### Directions for this task
Please reproduce every record, keeping each one exactly as written.

[Stored items]
Relaxed structures: HfTiPd4Al2

In HfTiPd4Al2, every Pd atom was replaced by Cu, Zn or Ag. Each began in the structure of HfTiPd4Al2, and the atoms and the lattice relaxed within its symmetry.

HfTiPd4Al2 (P-6m2), relaxed in BEEF-vdW (VASP):
{"group": "P-6m2", "cell": {"a": 4.289, "c": 8.45}, "sites": [["Al", "2h", "1/3", "2/3", 0.2666], ["Hf", "1e", "2/3", "1/3", 0], ["Pd", "2g", 0, 0, 0.1662], ["Pd", "2i", "2/3", "1/3", 0.3387], ["Ti", "1b", 0, 0, 0.5]]}

HfTiPd4Al2 (P-6m2), relaxed in r2SCAN+SOC (our DFT code):
{"group": "P-6m2", "cell": {"a": 4.236, "c": 8.389}, "sites": [["Al", "2h", "1/3", "2/3", 0.2639], ["Hf", "1e", "2/3", "1/3", 0], ["Pd", "2g", 0, 0, 0.1668], ["Pd", "2i", "2/3", "1/3", 0.3393], ["Ti", "1b", 0, 0, 0.5]]}

HfTiCu4Al2 (P-6m2), relaxed in PBEsol (our DFT code):
{"group": "P-6m2", "cell": {"a": 4.13, "c": 7.709}, "sites": [["Al", "2h", "1/3", "2/3", 0.2682], ["Cu", "2g", 0, 0, 0.1657], ["Cu", "2i", "2/3", "1/3", 0.3433], ["Hf", "1e", "2/3", "1/3", 0], ["Ti", "1b", 0, 0, 0.5]]}

HfTiCu4Al2 (P-6m2), relaxed in BEEF-vdW (VASP):
{"group": "P-6m2", "cell": {"a": 4.191, "c": 7.845}, "sites": [["Al", "2h", "1/3", "2/3", 0.2684], ["Cu", "2g", 0, 0, 0.1649], ["Cu", "2i", "2/3", "1/3", 0.3435], ["Hf", "1e", "2/3", "1/3", 0], ["Ti", "1b", 0, 0, 0.5]]}

HfTiCu4Al2 (P-6m2), relaxed in r2SCAN+SOC (our DFT code):
{"group": "P-6m2", "cell": {"a": 4.142, "c": 7.753}, "sites": [["Al", "2h", "1/3", "2/3", 0.2687], ["Cu", "2g", 0, 0, 0.166], ["Cu", "2i", "2/3", "1/3", 0.3431], ["Hf", "1e", "2/3", "1/3", 0], ["Ti", "1b", 0, 0, 0.5]]}

HfTiZn4Al2 (P-6m2), relaxed in PBEsol (our DFT code):
{"group": "P-6m2", "cell": {"a": 4.198, "c": 8.274}, "sites": [["Al", "2h", "1/3", "2/3", 0.2529], ["Hf", "1e", "2/3", "1/3", 0], ["Ti", "1b", 0, 0, 0.5], ["Zn", "2g", 0, 0, 0.1661], ["Zn", "2i", "2/3", "1/3", 0.3485]]}

HfTiZn4Al2 (P-6m2), relaxed in BEEF-vdW (VASP):
{"group": "P-6m2", "cell": {"a": 4.262, "c": 8.455}, "sites": [["Al", "2h", "1/3", "2/3", 0.2508], ["Hf", "1e", "2/3", "1/3", 0], ["Ti", "1b", 0, 0, 0.5], ["Zn", "2g", 0, 0, 0.1653], ["Zn", "2i", "2/3", "1/3", 0.3483]]}

HfTiZn4Al2 (P-6m2), relaxed in r2SCAN+SOC (our DFT code):
{"group": "P-6m2", "cell": {"a": 4.195, "c": 8.405}, "sites": [["Al", "2h", "1/3", "2/3", 0.2517], ["Hf", "1e", "2/3", "1/3", 0], ["Ti", "1b", 0, 0, 0.5], ["Zn", "2g", 0, 0, 0.1696], ["Zn", "2i", "2/3", "1/3", 0.3483]]}

HfTiAg4Al2 (P-6m2), relaxed in PBEsol (our DFT code):
{"group": "P-6m2", "cell": {"a": 4.39, "c": 8.333}, "sites": [["Ag", "2g", 0, 0, 0.1647], ["Ag", "2i", "2/3", "1/3", 0.3399], ["Al", "2h", "1/3", "2/3", 0.2739], ["Hf", "1e", "2/3", "1/3", 0], ["Ti", "1b", 0, 0, 0.5]]}

HfTiAg4Al2 (P-6m2), relaxed in BEEF-vdW (VASP):
{"group": "P-6m2", "cell": {"a": 4.47, "c": 8.505}, "sites": [["Ag", "2g", 0, 0, 0.1637], ["Ag", "2i", "2/3", "1/3", 0.3401], ["Al", "2h", "1/3", "2/3", 0.2776], ["Hf", "1e", "2/3", "1/3", 0], ["Ti", "1b", 0, 0, 0.5]]}

HfTiAg4Al2 (P-6m2), relaxed in r2SCAN+SOC (our DFT code):
{"group": "P-6m2", "cell": {"a": 4.415, "c": 8.39}, "sites": [["Ag", "2g", 0, 0, 0.1643], ["Ag", "2i", "2/3", "1/3", 0.3396], ["Al", "2h", "1/3", "2/3", 0.2784], ["Hf", "1e", "2/3", "1/3", 0], ["Ti", "1b", 0, 0, 0.5]]}

HfTiAg4Al2 (P-6m2), held on the lattice of HfTiPd4Al2, relaxed in r2SCAN (our DFT code):
{"group": "P-6m2", "cell": {"a": 4.237, "c": 8.391}, "sites": [["Ag", "2g", 0, 0, 0.1635], ["Ag", "2i", "2/3", "1/3", 0.3426], ["Al", "2h", "1/3", "2/3", 0.2688], ["Hf", "1e", "2/3", "1/3", 0], ["Ti", "1b", 0, 0, 0.5]]}

HfTiAg4Al2 (P-6m2), held on the lattice of HfTiPd4Al2, relaxed in PBEsol (our DFT code):
{"group": "P-6m2", "cell": {"a": 4.224, "c": 8.31}, "sites": [["Ag", "2g", 0, 0, 0.164], ["Ag", "2i", "2/3", "1/3", 0.3421], ["Al", "2h", "1/3", "2/3", 0.2692], ["Hf", "1e", "2/3", "1/3", 0], ["Ti", "1b", 0, 0, 0.5]]}

HfTiAg4Al2 (P-6m2), held on the lattice of HfTiPd4Al2, relaxed in BEEF-vdW (VASP):
{"group": "P-6m2", "cell": {"a": 4.288, "c": 8.45}, "sites": [["Ag", "2g", 0, 0, 0.1633], ["Ag", "2i", "2/3", "1/3", 0.3424], ["Al", "2h", "1/3", "2/3", 0.2695], ["Hf", "1e", "2/3", "1/3", 0], ["Ti", "1b", 0, 0, 0.5]]}

HfTiAg4Al2 (P-6m2), held on the lattice of HfTiPd4Al2, relaxed in r2SCAN+SOC (our DFT code):
{"group": "P-6m2", "cell": {"a": 4.236, "c": 8.389}, "sites": [["Ag", "2g", 0, 0, 0.1635], ["Ag", "2i", "2/3", "1/3", 0.3425], ["Al", "2h", "1/3", "2/3", 0.2689], ["Hf", "1e", "2/3", "1/3", 0], ["Ti", "1b", 0, 0, 0.5]]}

### Reply to the exercise
Relaxed structures: HfTiPd4Al2

In HfTiPd4Al2, every Pd atom was replaced by Cu, Zn or Ag. Each began in the structure of HfTiPd4Al2, and the atoms and the lattice relaxed within its symmetry.

HfTiPd4Al2 (P-6m2), relaxed in BEEF-vdW (VASP):
{"group": "P-6m2", "cell": {"a": 4.289, "c": 8.45}, "sites": [["Al", "2h", "1/3", "2/3", 0.2666], ["Hf", "1e", "2/3", "1/3", 0], ["Pd", "2g", 0, 0, 0.1662], ["Pd", "2i", "2/3", "1/3", 0.3387], ["Ti", "1b", 0, 0, 0.5]]}

HfTiPd4Al2 (P-6m2), relaxed in r2SCAN+SOC (our DFT code):
{"group": "P-6m2", "cell": {"a": 4.236, "c": 8.389}, "sites": [["Al", "2h", "1/3", "2/3", 0.2639], ["Hf", "1e", "2/3", "1/3", 0], ["Pd", "2g", 0, 0, 0.1668], ["Pd", "2i", "2/3", "1/3", 0.3393], ["Ti", "1b", 0, 0, 0.5]]}

HfTiCu4Al2 (P-6m2), relaxed in PBEsol (our DFT code):
{"group": "P-6m2", "cell": {"a": 4.13, "c": 7.709}, "sites": [["Al", "2h", "1/3", "2/3", 0.2682], ["Cu", "2g", 0, 0, 0.1657], ["Cu", "2i", "2/3", "1/3", 0.3433], ["Hf", "1e", "2/3", "1/3", 0], ["Ti", "1b", 0, 0, 0.5]]}

HfTiCu4Al2 (P-6m2), relaxed in BEEF-vdW (VASP):
{"group": "P-6m2", "cell": {"a": 4.191, "c": 7.845}, "sites": [["Al", "2h", "1/3", "2/3", 0.2684], ["Cu", "2g", 0, 0, 0.1649], ["Cu", "2i", "2/3", "1/3", 0.3435], ["Hf", "1e", "2/3", "1/3", 0], ["Ti", "1b", 0, 0, 0.5]]}

HfTiCu4Al2 (P-6m2), relaxed in r2SCAN+SOC (our DFT code):
{"group": "P-6m2", "cell": {"a": 4.142, "c": 7.753}, "sites": [["Al", "2h", "1/3", "2/3", 0.2687], ["Cu", "2g", 0, 0, 0.166], ["Cu", "2i", "2/3", "1/3", 0.3431], ["Hf", "1e", "2/3", "1/3", 0], ["Ti", "1b", 0, 0, 0.5]]}

HfTiZn4Al2 (P-6m2), relaxed in PBEsol (our DFT code):
{"group": "P-6m2", "cell": {"a": 4.198, "c": 8.274}, "sites": [["Al", "2h", "1/3", "2/3", 0.2529], ["Hf", "1e", "2/3", "1/3", 0], ["Ti", "1b", 0, 0, 0.5], ["Zn", "2g", 0, 0, 0.1661], ["Zn", "2i", "2/3", "1/3", 0.3485]]}

HfTiZn4Al2 (P-6m2), relaxed in BEEF-vdW (VASP):
{"group": "P-6m2", "cell": {"a": 4.262, "c": 8.455}, "sites": [["Al", "2h", "1/3", "2/3", 0.2508], ["Hf", "1e", "2/3", "1/3", 0], ["Ti", "1b", 0, 0, 0.5], ["Zn", "2g", 0, 0, 0.1653], ["Zn", "2i", "2/3", "1/3", 0.3483]]}

HfTiZn4Al2 (P-6m2), relaxed in r2SCAN+SOC (our DFT code):
{"group": "P-6m2", "cell": {"a": 4.195, "c": 8.405}, "sites": [["Al", "2h", "1/3", "2/3", 0.2517], ["Hf", "1e", "2/3", "1/3", 0], ["Ti", "1b", 0, 0, 0.5], ["Zn", "2g", 0, 0, 0.1696], ["Zn", "2i", "2/3", "1/3", 0.3483]]}

HfTiAg4Al2 (P-6m2), relaxed in PBEsol (our DFT code):
{"group": "P-6m2", "cell": {"a": 4.39, "c": 8.333}, "sites": [["Ag", "2g", 0, 0, 0.1647], ["Ag", "2i", "2/3", "1/3", 0.3399], ["Al", "2h", "1/3", "2/3", 0.2739], ["Hf", "1e", "2/3", "1/3", 0], ["Ti", "1b", 0, 0, 0.5]]}

HfTiAg4Al2 (P-6m2), relaxed in BEEF-vdW (VASP):
{"group": "P-6m2", "cell": {"a": 4.47, "c": 8.505}, "sites": [["Ag", "2g", 0, 0, 0.1637], ["Ag", "2i", "2/3", "1/3", 0.3401], ["Al", "2h", "1/3", "2/3", 0.2776], ["Hf", "1e", "2/3", "1/3", 0], ["Ti", "1b", 0, 0, 0.5]]}

HfTiAg4Al2 (P-6m2), relaxed in r2SCAN+SOC (our DFT code):
{"group": "P-6m2", "cell": {"a": 4.415, "c": 8.39}, "sites": [["Ag", "2g", 0, 0, 0.1643], ["Ag", "2i", "2/3", "1/3", 0.3396], ["Al", "2h", "1/3", "2/3", 0.2784], ["Hf", "1e", "2/3", "1/3", 0], ["Ti", "1b", 0, 0, 0.5]]}

HfTiAg4Al2 (P-6m2), held on the lattice of HfTiPd4Al2, relaxed in r2SCAN (our DFT code):
{"group": "P-6m2", "cell": {"a": 4.237, "c": 8.391}, "sites": [["Ag", "2g", 0, 0, 0.1635], ["Ag", "2i", "2/3", "1/3", 0.3426], ["Al", "2h", "1/3", "2/3", 0.2688], ["Hf", "1e", "2/3", "1/3", 0], ["Ti", "1b", 0, 0, 0.5]]}

HfTiAg4Al2 (P-6m2), held on the lattice of HfTiPd4Al2, relaxed in PBEsol (our DFT code):
{"group": "P-6m2", "cell": {"a": 4.224, "c": 8.31}, "sites": [["Ag", "2g", 0, 0, 0.164], ["Ag", "2i", "2/3", "1/3", 0.3421], ["Al", "2h", "1/3", "2/3", 0.2692], ["Hf", "1e", "2/3", "1/3", 0], ["Ti", "1b", 0, 0, 0.5]]}

HfTiAg4Al2 (P-6m2), held on the lattice of HfTiPd4Al2, relaxed in BEEF-vdW (VASP):
{"group": "P-6m2", "cell": {"a": 4.288, "c": 8.45}, "sites": [["Ag", "2g", 0, 0, 0.1633], ["Ag", "2i", "2/3", "1/3", 0.3424], ["Al", "2h", "1/3", "2/3", 0.2695], ["Hf", "1e", "2/3", "1/3", 0], ["Ti", "1b", 0, 0, 0.5]]}

HfTiAg4Al2 (P-6m2), held on the lattice of HfTiPd4Al2, relaxed in r2SCAN+SOC (our DFT code):
{"group": "P-6m2", "cell": {"a": 4.236, "c": 8.389}, "sites": [["Ag", "2g", 0, 0, 0.1635], ["Ag", "2i", "2/3", "1/3", 0.3425], ["Al", "2h", "1/3", "2/3", 0.2689], ["Hf", "1e", "2/3", "1/3", 0], ["Ti", "1b", 0, 0, 0.5]]}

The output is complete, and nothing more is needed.